Skip to first unread message

james josh

unread,

Dec 5, 2014, 12:08:29 AM12/5/14

to seleniu...@googlegroups.com

I am learning to scrape with selenium and scrapy. I have a page with list of links. I want to click the first link , visit the page crawl items and again come back to main(previous page with list of links) and click on second link and crawl and repeat the process until the desired links are over. All i could do was click the first link and then my crawler stops. What could be done to again crawl the second link and remaining ones?

My spider looks so:

def __init__(self):
        
        self.driver = webdriver.Firefox()
        #WebDriverWait wait = new WebDriverWait(driver,10);
        #wait.until(ExpectedConditions.frameToBeAvailableAndSwitchToIt('win0divPAGECONTAINER')
              

    def parse(self,response):
        self.driver.get('https://eapplicant.northshore.org/psc/psapp/EMPLOYEE/HRMS/c/HRS_HRAM.HRS_CE.GBL')
        selector = Selector(response)

        while True:
            next = self.driver.find_element_by_xpath('//*[@id="HRS_APPL_WRK_HRS_LST_NEXT"]')

            try:
                links = []
                for link in selector.css('span.PSEDITBOX_DISPONLY').re('.*>(\d+)<.*'):
                #intjid = selector.css('span.PSEDITBOX_DISPONLY').re('.*>(\d+)<.*')
                    abc = 'https://eapplicant.northshore.org/psp/psapp/EMPLOYEE/HRMS/c/HRS_HRAM.HRS_CE.GBL?Page=HRS_CE_JOB_DTL&Action=A&JobOpeningId='+link+'&SiteId=1&PostingSeq=1'
                        #print abc
                    yield Request(abc,callback=self.parse_listing_page, headers={"X-Requested-With": "XMLHttpRequest"}, dont_filter=True)

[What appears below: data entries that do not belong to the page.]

Simulation summary

Task: estimate the MACE-MPA-0 (machine-learned potential) result for Br substituting for O in α-quartz GeO2 (P3121) (1 in 18).
Answer: substitutional energy 3.05 eV

Task: estimate the DFT (r2SCAN) result for Ga substituting for In (site 2 of 4) in In7As4Sb3 (P1) (1 in 14).
Answer: substitutional energy 0.08 eV

Task: estimate the DFT (r2SCAN) result for As substituting for Si (3-fold site) in WRuSi (P31m) (1 in 9).
Answer: substitutional energy 1.08 eV

Q: What does revPBE+D3(BJ) give for a gallium substitutional on silicon (site 2 of 2) in ordered Ge0.25Si0.75O2 (Cmmm, #65) (substituted fraction x = 1/6) (remark: doubtful: it includes the strain energy of another functional's geometry)?
A: The substitutional energy is 4.40 eV.

Q: What does DFT (PBEsol) give for a manganese substitutional on iron in FePt2Co (P4/mmm, #123) (substituted fraction x = 1/8)?
A: The substitutional energy is -0.13 eV.

Task: estimate the PET-OMat-S (machine-learned potential) result for a magnesium substitutional on silver in AgAl6 (C2/m, #12) (substituted fraction x = 1/4).
Answer: substitutional energy -0.02 eV

Task: estimate the rSCAN result for a phosphorus substitutional on silicon (next to 1 C) in Si7C (P-43m, #215) (substituted fraction x = 1/28) (remark: doubtful: it includes the strain energy of another functional's geometry).
Answer: substitutional energy 0.27 eV

Q: What does DFT (PBEsol) give for a fluorine substitutional on oxygen (6-fold site) in La2O3 (P-3m1, #164) (-1% biaxial strain in the (0001) plane, 1/18 doping)?
A: The substitutional energy is 0.81 eV.

Q: What does SevenNet-l3i5 (machine-learned potential) give for Ti substituting for Sc in YScInN3 (I4mm) (1 in 5)?
A: The substitutional energy is 0.85 eV.

Q: What does PBE+D3(BJ) give for Sb substituting for Se (site 1 of 3) in Ge2SSe3 (P3m1) (1 in 12)?
A: The substitutional energy is 0.17 eV.

Q: What does PBE+D3(BJ) give for a bismuth substitutional on selenium (next to 3 Mo) in TaMoSe4 (P-6m2, #187) (substituted fraction x = 1/16)?
A: The substitutional energy is 1.90 eV.

Q: What does PET-MAD-S 1.6 (machine-learned potential) give for a niobium substitutional on zirconium in ZrWCO (R3m, #160) (substituted fraction x = 1/7)?
A: The substitutional energy is 0.93 eV.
Calculated properties

compound  case  theory  result
aqueous-phase [Y(NO$_{3}$)(H$_{2}$O)$_{7}$]2+  capped square antiprismatic, singlet, ligand bound by 2 O; ligand, in any protonation state: nitrate  B3LYP-D4/C-PCM with no outer waters  O–H bond length for the most positively charged H 0.971 Å; ZPE 486.6 kJ/mol; CN of Y 9
water-solvated [Ge(C$_{4}$H$_{4}$O$_{6}$)(OH)$_{2}$(H$_{2}$O)] complex  trigonal bipyramidal, singlet, ligand bound by 1 alcohol O and 1 carboxyl O, protonated at alcohol O and carboxyl O; ligand, in any protonation state: L-tartrate  B3LYP-D4/C-PCM with no outer waters  O–H bond length for the most positively charged H 0.975 Å; ZPE 384.3 kJ/mol; CN of Ge 5
[BaCl(H$_{2}$O)$_{7}$]⁺(aq)  distorted dodecahedral, singlet  B3LYP-D4/C-PCM with no outer waters  O–H bond length for the most positively charged H 0.970 Å; ZPE 426.6 kJ/mol; CN of Ba 8
water-solvated [Zn(HCO$_{3}$)(OH)(H$_{2}$O)$_{3}$] complex  trigonal bipyramidal, singlet, ligand bound by 1 O, protonated at O; ligand, in any protonation state: carbonate  B3LYP-D4/C-PCM with no outer waters  O–H bond length for the most positively charged H 0.971 Å; ZPE 297.4 kJ/mol; CN of Zn 5
aqueous [Al(C7H5O2)(H2O)5]²⁺  octahedral, singlet, ligand bound by 1 carboxyl O; ligand, in any protonation state: benzoate  B3LYP-D4/C-PCM with no outer waters  O–H bond length for the most positively charged H 0.972 Å; ZPE 609.5 kJ/mol; CN of Al 6
aqueous-phase [Sn(C$_{6}$H$_{5}$N$_{3}$)(H$_{2}$O)$_{3}$]2+  distorted seesaw, singlet, ligand bound by 1 ring N, protonated at ring N; ligand, in any protonation state: benzotriazole  B3LYP-D4/C-PCM with no outer waters  O–H bond length for the most positively charged H 0.974 Å; ZPE 475.9 kJ/mol; CN of Sn 4
aqueous-phase [In(C$_{3}$H$_{6}$NO$_{3}$)(H$_{2}$O)$_{4}$]2+  octahedral, singlet, ligand bound by 1 amine N and 1 carboxyl O, protonated at alcohol O; ligand, in any protonation state: L-serinate  B3LYP-D4/C-PCM with no outer waters  O–H bond length for the most positively charged H 0.974 Å; ZPE 534.4 kJ/mol; CN of In 6
[Cd(C$_{3}$H$_{4}$N$_{2}$)(OH)(H$_{2}$O)$_{4}$]⁺(aq)  octahedral, singlet, ligand bound by 1 ring N, protonated at ring N; ligand, in any protonation state: imidazole  B3LYP-D4/C-PCM with no outer waters  O–H bond length for the most positively charged H 0.970 Å; ZPE 469.8 kJ/mol; CN of Cd 6
[FeCl$_{2}$(H$_{2}$O)$_{4}$]⁺(aq)  sextet state, octahedral geometry  B3LYP-D4/C-PCM with no outer waters  O–H bond length for the most positively charged H 0.973 Å; ZPE 266.9 kJ/mol; CN of Fe 6
water-solvated [Co(C$_{4}$H$_{5}$NO$_{4}$)(H$_{2}$O)$_{3}$] complex  octahedral, quartet, ligand bound by 1 amine N and 2 carboxyl O; ligand, in any protonation state: iminodiacetate  B3LYP-D4/C-PCM with no outer waters  O–H bond length for the most positively charged H 0.971 Å; ZPE 455.6 kJ/mol; CN of Co 6
[Cu(C$_{2}$H$_{6}$O$_{7}$P$_{2}$)(H$_{2}$O)]- (solvent: water)  distorted T-shaped, singlet, ligand bound by 2 phosphoryl O, protonated at alcohol O and phosphoryl O ×2; ligand, in any protonation state: 1-hydroxyethane-1,1-diphosphonate  B3LYP-D4/C-PCM with no outer waters  O–H bond length for the most positively charged H 0.971 Å; ZPE 345.3 kJ/mol; CN of Cu 3
aqueous [Ge(OH)(H2O)3]⁺  seesaw, singlet  B3LYP-D4/C-PCM with no outer waters  O–H bond length for the most positively charged H 0.974 Å; ZPE 223.6 kJ/mol; CN of Ge 4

                next.click()
            except:
                break

        #self.driver.close()

    def parse_dynamiccontain(self,response):
                   
         selector = Selector(response)
         url = selector.xpath('//div[id = win0divPAGECONTAINER').extract()
         yield Request(url,callback=self.parse_listing_page, headers={"X-Requested-With": "XMLHttpRequest"}, dont_filter=True)

    def parse_listing_page(self,response):
    	selector = Selector(response)
    	item=northshoreSpiderItem()

        print response
            
    	item['CompanyName'] = "NorthShore University Health  System"	
    	item ['JobDetailUrl'] = response.url

    	item ['Title'] = selector.xpath('//*[@id="HRS_JO_WRK_POSTING_TITLE$0"]/text()').extract()
    	item ['Internaljobid'] = selector.xpath(".//*[@id='HRS_JO_WRK_HRS_JOB_OPENING_ID$0']/text()").extract()
    	item ['City'] = selector.xpath(".//*[@id='HRS_CE_WRK2_HRS_CE_JO_LCTNS$0']/text()").extract()
    	item ['State'] = selector.xpath(".//*[@id='HRS_CE_WRK2_HRS_CE_JO_LCTNS$0']/text()").extract()
    	item ['PositionType'] = selector.xpath(".//*[@id='HRS_CE_WRK2_HRS_FULL_PART_TIME$0']/text()").extract()
    	item ['Country'] = "US"
    	
    	item['Zipcode'] =  "00000"

    	item['Description'] = selector.xpath('//*[@id="HRS_JO_PDSC_VW_DESCRLONG$0"]/p[1]').extract()
    	
    	yield item

Note:

Here its repeatedly crawl first page jobs alone not all pages. Please any one guide me to crawl this site?

Here I have add the internal jobid with job details url. which can we extract job details url and job description.